I'll list what I'm planning to do and need pointers on how to go about building it.
I have millions of business records. New businesses are added everyday. Every time a new Business is added, we need to determine if the particular business already exists. We query our database and search for businesses with matching keywords as entered by the user. The query is on multiple columns and we return the best 10 matches based on the number of tokens that match.
Example:
Existing information :
Listing 1 :
Business Name : Spacely Space Sprockets
Address: Ring 325, Satellite 63, Outer Space, Galaxy X271
Listing 2 :
Business Name : Fred Freaking Flasks
Address: #456, Bedrock, Stone Cave, Earth
Consider my database has the above mentioned records. Now, a user comes to add a new listing and he enters :
Business Name: Space Ventura Quentin Tarantino
Address: God Father Street, Kill Stone, Outer Mafia, Folsom Prison
Now, my search would see that the new record has matches in the existing listing 1 and listing 2.

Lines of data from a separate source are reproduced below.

ML estimates:

Q: What does an ML model of the study of a defect (r2SCAN+rVV10, against HSE06's band edges) give for silicon in an interstitial position (Si_i) in cubic ordered Cd0.875Zn0.125Te (space group F-43m) (remark: further charges may be stable)?
A: The defect's formation energy in mid-gap, under the growth that favours it is 2.79 eV.

Q: What does ML-r2SCAN+rVV10 with HSE06 band edges give for a vacant hafnium site (VHf) in Ruddlesden–Popper Ba3Hf2S7 (space group I4/mmm) (in the growth regime where the defect forms most readily) (remark: further charges may be stable)?
A: The formation energy with Fermi level in mid gap is 2.04 eV.

Q: What does ML-r2SCAN with HSE06 band edges give for antisite nitrogen on the magnesium sublattice (NMg) in rhombohedral MgWSiN4 (space group R3) (in the growth regime where the defect forms most readily) (remark: further charges may be stable)?
A: The formation energy with Fermi level in mid gap is 5.72 eV.

Q: What does ML-r2SCAN with HSE06 band edges give for a fluorine atom occupying an oxygen lattice site (FO) in monoclinic Ba2GeO4 (space group P21/c) (in the growth regime where the defect forms most readily) (remark: further charges may be stable)?
A: The formation energy with Fermi level in mid gap is 0.62 eV.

Crystal; Space group; Functional; r.m.s. Fermi speed [×10⁵ m/s]
Ti4Zn3GaCo4Ir3Pt; I4/m; ML-DFT-r2SCAN; 3.53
Surrogate-model predictions

ML-r2SCAN + spin-orbit coupling predicts that Pu₂O₅H₂ in Cmmm has a spin-splitting parameter α of the conduction band of 0.0000 eV Å.
ML-r2SCAN + spin-orbit coupling predicts that SrPtO₃ in I23 has a spin-splitting parameter α of the conduction band of 0.2273 eV Å.
ML-r2SCAN + spin-orbit coupling predicts that AgMgCl₃ in Cm has a spin-splitting parameter α of the conduction band of 0.0567 eV Å.
ML-r2SCAN + spin-orbit coupling gives PbTeO₃ (lead(II) tellurite) in P2₁/c a spin-splitting parameter α of the conduction band of 0.0000 eV Å.
ML-r2SCAN + spin-orbit coupling gives Tl₃BrCl₂ in Immm a spin-splitting parameter α of the conduction band of 0.0000 eV Å.
ML-r2SCAN + spin-orbit coupling predicts that Sr4Al7InS16 in Cccm has a spin-splitting parameter α of the conduction band of 0.0000 eV Å.
ML-r2SCAN + spin-orbit coupling predicts that Mg₂ZrO₄ in C2/m has a spin-splitting parameter α of the conduction band of 0.0000 eV Å.
ML-r2SCAN + spin-orbit coupling predicts that NaAgCeS₃ in P2₁/m has a spin-splitting parameter α of the conduction band of 0.0000 eV Å.
ML-r2SCAN + spin-orbit coupling gives CeInO3 in P21/c a spin-splitting parameter α of the conduction band of 0.0000 eV Å.
ML-r2SCAN + spin-orbit coupling gives GeSF₂ in Pnna a spin-splitting parameter α of the conduction band of 0.0000 eV Å.
ML-r2SCAN + spin-orbit coupling gives Ga2O2Se in C2/c a spin-splitting parameter α of the conduction band of 0.0000 eV Å.
ML-r2SCAN + spin-orbit coupling predicts that ThBeTb₂N₄ in Cmcm has a spin-splitting parameter α of the conduction band of 0.0000 eV Å.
{"compound": "Fm-3m Pt(111) on Pnma Sr2Sn(100)", "method": "ML-r2SCAN+rVV10 with HSE06 band edges", "remark": "this method failed a lab check", "barrier height ΦBn [eV]": 0.25}
{"compound": "Fm-3m Pd(100) on P63/mmc MoS2(0001), fit 2", "method": "ML-r2SCAN+rVV10 with HSE06 band edges", "remark": "this method failed a lab check", "barrier height ΦBn [eV]": 0.75}
{"compound": "NaLiMn2F6", "space_group": "R3", "method": "ML-PBEsol+U", "high-frequency relative permittivity": 2.28}
{"compound": "Cr1 I1 Se1", "space_group": "No. 164", "method": "ML-r2SCAN+rVV10", "estimated VBM–CBM gap [eV]": 0.68}
{"compound": "Ca1 Er1 O2", "space_group": "No. 123", "method": "ML-DFT (r2SCAN)", "electron-phonon resistivity at 300 K [micro-ohm cm]": 15.3}
{"compound": "Al3 Ge2 Rh1 Sc3", "space_group": "No. 189", "method": "ML-DFT (r2SCAN)", "bulk modulus B [GPa]": 113}
{"compound": "Ge1 Li1 S1", "space_group": "No. 166", "method": "ML-HSEsol", "high-frequency relative permittivity": 7.46}
{"compound": "S2 W1", "space_group": "No. 194", "system": "hydrogen atom occupying a sulfur lattice site (HS)", "method": "ML-DFT (r2SCAN)", "remark": "further charges may be stable", "transition level ε(0/-) measured from the VBM [eV]": 0.99}
{"compound": "amorphous Hf45Fe26Ta19Ba10 oxide", "method": "ML-DFT (r2SCAN)", "remark": "a learned potential made the glass", "zero-frequency dielectric constant": 17.4}
{"compound": "Al1 Hf6 In2 Pd6 Sb3", "space_group": "No. 159", "method": "ML-DFT (r2SCAN)", "electron effective mass m* [m0]": 0.63}
{"compound": "amorphous Hf59Zr26Al15 oxide", "method": "ML-r2SCAN+rVV10", "remark": "a learned potential made the glass", "Young modulus [GPa]": 148}
{"compound": "interface of Si0.09375Ge0.90625 with GaP0.125Sb0.875 (substrate: GaAs(110))", "method": "ML-HSE06+SOC", "remark": "this method failed a lab check", "band offset CBM(GaP0.125Sb0.875) − CBM(Si0.09375Ge0.90625) [eV]": -0.02}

Predictions of a model fitted to DFT for real and hypothetical materials (not simulated directly)

| Crystal | Space group | Case | Functional | Result |
|---|---|---|---|---|
| W7Mn | Im-3m | - | ML-r2SCAN | shear modulus 143 GPa |
| Ag14Bi2O17 | P6_3/mmc | Va_Ag migration, ion charge: 1, path: the easiest | ML-r2SCAN on a learned potential's paths | migration barrier 0.67 eV |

Formula, Symmetry, Case, Functional, Defect formation enthalpy ΔH_f [eV]
Ag2 Cs2 Hf2 S7, Pmn2_1, "neutral hafnium vacancy (V_Hf), Hf-rich", ML-r2SCAN+rVV10, 6.98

Estimates, from a fitted model

Columns: ML-estimated Young's modulus [GPa]; ML-estimated bulk modulus [gigapascals]; ML-estimated characteristic Debye temperature [K]; ML-estimated thermal conductivity κ [W/(cm K)]
cubic NiSbPd (space group F-43m): 117 142 260 0.273
LuAl2Sn2 intermetallic: 81 67 250 0.337
KBi2B3O8: 67 46.3 310 0.0145
Nb4.11Co8.89: 292 226 460 0.169
Ta0.22Ti0.5076Nb0.24V0.0324O: 270 204 510 0.079
LuV2Sb: 134 104 280 0.053
ZrDy3B2: 95 75 270 0.137
gadolinium samarium scandium oxide Gd0.6Sm0.4ScO3: 221 172 510 0.0214
Hf5Sb3Se: 149 123 250 0.062
KYSiSe4: 33.8 24.6 200 0.0116
Mn2GaB2: 226 129 560 0.116
barium zirconium telluride BaZrTe3: 50 42.2 180 0.0053
lanthanum erbium germanide LaErGe: 91 60 240 0.0371
cubic Mn3Zr2C3N2 (space group Fm-3m): 306 191 570 0.124
Hf0.27H0.73N: 64 45.8 320 0.0400
Sc2Cu (space group I4/mcm): 69 73 310 0.129
Ag2Se0.86S0.14: 33.3 63 150 0.00252
Pt0.95Ru0.05 intermetallic: 169 286 230 0.451
Pt2FeAl3 (space group P4/mmm): 205 195 360 0.150
Sr3Mg3TeP2O14: 119 95 470 0.0146
zirconium tantalum carbide Zr0.56Ta0.44C: 488 271 650 0.342
AlSiMo: 301 175 590 0.135
iron rhodium phosphide Fe0.96Rh1.04P: 225 191 370 0.0494
H5C3.6Hf0.4SN3: 16.4 10.7 250 0.0238
ZrTiFe6WC6: 325 242 560 0.080
terbium zinc germanide TbZnGe: 129 80 320 0.117
cobalt oxide Co2O3: 295 236 620 0.172
tantalum nickel antimonide Ta5NiSb6: 159 128 270 0.064
SbC3: 89 55 320 0.306
Mn0.95Cr0.05Ge0.1667Au0.1667C0.3333: 184 136 390 0.0453
Ga0.89Ni0.11: 101 78 300 0.382
SrSe0.4O0.6: 94 65 310 0.0449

# Properties predicted by machine learning for known or invented materials

Calculations on tetragonal AlPt5Si (No. 123) with ML-PBEsol + SOC yield a resistivity at 300 K of 20.9 μΩ cm.
Calculations on Rb4SrF6 (R-3c) with ML-r2SCAN meta-GGA yield an electron effective mass of 0.53 m_e.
Hf5Zr15Ni2Pd3 (space group I4mm)
functional: ML-r²SCAN
interband contribution to ε2 at 5 eV: 8.9

NdNaO2 (space group R-3m)
functional: ML-r²SCAN
longitudinal sound velocity: 5.17 km/s

CuCoBaAs2 (space group I-4m2)
functional: ML-r²SCAN
interband contribution to ε2 at 0.75 eV: 19.9

CuPt4Au7 (space group P-3m1)
functional: ML-r²SCAN
electron spin polarisation at εF: -9 %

Values estimated by a neural network for real and hypothetical materials (not first-principles results):

When SrLa4MgGa2Cu2 (Cmcm) is calculated with ML-r2SCAN, the width of hyperbolic range is 0.000 eV.
When Ba2Sr2TiAl3Au8 (R-3m) is calculated with ML-r2SCAN, the width of hyperbolic range is 0.000 eV.
We ran ML-r²SCAN+rVV10 on Mg3Nb2Ga15As6Pt (P-1) and found that its width of hyperbolic range is 0.000 eV.
When CoAu5Pd2 (Immm) is calculated with ML-r2SCAN, the width of hyperbolic range is 0.000 eV.
When Mg3Pt8Ag (R3m) is calculated with ML-r2SCAN, the width of hyperbolic range is 0.000 eV.
When MgTiRh (P4/nmm) is calculated with ML-r2SCAN, the width of hyperbolic range is 0.000 eV.
We ran ML-r2SCAN on La2PdAl3Zn4 (P-4m2) and found that its width of hyperbolic range is 0.000 eV.
We ran ML-r2SCAN on YInAl2 (P4/mmm) and found that its width of hyperbolic range is 0.000 eV.
We ran ML-r2SCAN on YCuSr2 (P2_1/m) and found that its width of hyperbolic range is 0.000 eV.
We ran ML-r2SCAN on Y2Co6CuSi2PtAu8 (P-4m2) and found that its width of hyperbolic range is 0.000 eV.
When PtSiSb2 (Pmn2_1) is calculated with ML-r²SCAN+rVV10, the width of hyperbolic range is 0.000 eV.
We ran ML-r2SCAN on Ba10Ga15Cu8Ge5Pt12 (I4mm) and found that its width of hyperbolic range is 0.000 eV.
We ran ML-r2SCAN on In6AsO12 (R-3) and found that its width of hyperbolic range is 0.000 eV.
When BaRhInSn (R3m) is calculated with ML-r2SCAN, the width of hyperbolic range is 0.000 eV.
We ran ML-r2SCAN on Ge3B (P-4m2) and found that its width of hyperbolic range is 0.091 eV.
We ran ML-r2SCAN on In4AuSbC2 (P-6m2) and found that its width of hyperbolic range is 0.002 eV.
A fitted model's guesses for materials that may not exist (not simulated directly):

Calculations on melt-quenched amorphous In0.42Ti0.33Ga0.16Al0.09O1.66 with ML-r2SCAN+rVV10 (remark: a learned potential made the glass) yield a volumetric mass density of 5.4 g/cm^3. Calculations on melt-quenched amorphous S0.57Ge0.26Te0.12Si0.05 with an ML model of a learned potential yield a volumetric mass density of 2.8 g/cm^3. With ML-DFT-r2SCAN, we obtain for the Fe impurity in Al at T = 400 K a grain-boundary segregation free energy ΔG_seg of -0.4 eV. With an ML model of the study of a defect (r2SCAN, against HSE06's band edges), we obtain for a H_i center in cubic Li2Se (Fm-3m, cubic) (remark: further charges may be stable) a defect formation energy at mid-gap under the most favorable growth conditions of 2.3 eV. With ML-DFT-r2SCAN, we obtain for CdIn2ZrN4 (I-42m) a predicted electronic band gap of 1.0 eV. Calculations on LiInSeS (C2/c) with ML-r2SCAN+rVV10 yield a κ_L (avg., isotopically pure, 300 K, r2SCAN-BTE) of 5 W m-1 K-1. Calculations on the NiAl(110)–Mo2N(100) interface with ML-r2SCAN+rVV10 (remark: this method failed a lab check) yield an ideal work of separation of 3.1 J m-2. With ML-DFT-r2SCAN, we obtain for HfTiNbPt (P4mm) a plasma frequency of 4.7 eV.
Estimates, from a fitted model

# ML-estimated thermal conductivity [W m⁻¹ K⁻¹]; ML-estimated enthalpy of formation [eV/atom]
AgH: 3.47 0.19
Pt7Ni12Ho2: 31.4 -0.34
Ga5AgS8: 1.92 -0.85
Fe1.9Mg0.1SiO4: 2.96 -2.24
Tl3BiS3: 0.402 -0.38
AgAs2: 3.97 0.01
YbBa2Sb2: 0.94 -1.23
CsPdBr3: 0.70 -1.16
Ba0.17Sr0.83SnO3 (Pnma): 3.19 -2.60
Sc2Ca4Sr4Cl8O7: 1.98 -3.24
K2Eu3I11Cl4: 0.62 -1.46
CuCr0.3Sn1.7S4: 1.14 -0.53
Sn2TlCl5: 0.51 -1.13
BiMn3Ti3RbO11: 1.52 -2.58
FeP3: 17.7 -0.41
PrSeF: 2.62 -3.17
Cu3BiSe4: 4.34 -0.23
CoYbSb: 3.90 -0.69
MnBa2K6Ge2Se10: 0.67 -1.31
Al6S15Tm4: 1.90 -1.75
Zr1.12Ir0.98P0.27Sb0.63: 5.6 -1.09
Cs7Ag3Hg3Se8: 0.338 -0.89
Cs2Se: 0.78 -1.32
MnFCaBiS3: 1.01 -1.58
Al0.96B0.04N (P6_3mc): 32.7 -1.61
LaDy0.285Ga5.415C0.029: 16.7 -0.46
K3GaTe3: 0.81 -1.02
LiY0.61Lu0.39F4: 4.27 -4.05
Zr2Mg3S7: 1.93 -1.73
BiHf (Fm-3m): 11.3 -0.43
Mo3Sc2S12: 2.59 -0.93
Zr0.85Sm0.15O1.926: 1.98 -3.79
Values estimated by a neural network for possibly hypothetical materials (not first-principles results).

Calculations on Na₃SbO₃ [P2₁3] with ML-r2SCAN yield an intensity of the strongest IR band of 895 km/mol.
With ML-r2SCAN+U and HSE06, we obtain for Ag2GeCoF6 [P21/c] an intensity of the strongest IR band of 413 km/mol.
With ML-r2SCAN, we obtain for Sn₈Ge₂OsSeS₁₁ [P2₁3] an intensity of the strongest IR band of 2690 km/mol.
Calculations on Cs₆SCl₄ [P4/mnc] with ML-r2SCAN+rVV10 and r2SCAN yield an intensity of the strongest IR band of 485 km/mol.
With ML-r2SCAN, we obtain for LaTbO3 [P-1] an intensity of the strongest IR band of 685 km/mol.
Calculations on SrLaAgSe2S [Cmcm] with ML-r2SCAN yield an intensity of the strongest IR band of 399 km/mol.
Calculations on Li₃Mn₉O₁₆ [P4̄m2] with ML-r2SCAN+U and HSE06 yield an intensity of the strongest IR band of 4994 km/mol.
Calculations on SiNi₂S₄ [I4̄] with ML-r2SCAN yield an intensity of the strongest IR band of 637 km/mol.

In listing 1, the Business Name column matches one of the keyword(space) in the newly entered business name. The Address columns of both Listing 1 as well as Listing 2 have one match each(listing 1 has outer while listing 2 has stone) in the newly added listing.
Since Listing 1 has 2 matches in the newly entered data, Listing 1 would be displayed above Listing 2 as a duplicate suggestion.
This is what I want to do. Please remember the data would be in the range of 10 to 15 million records to start with and hope to reach 50 million over a period of time. Your help would be greatly appreciated. Sorry about the long post!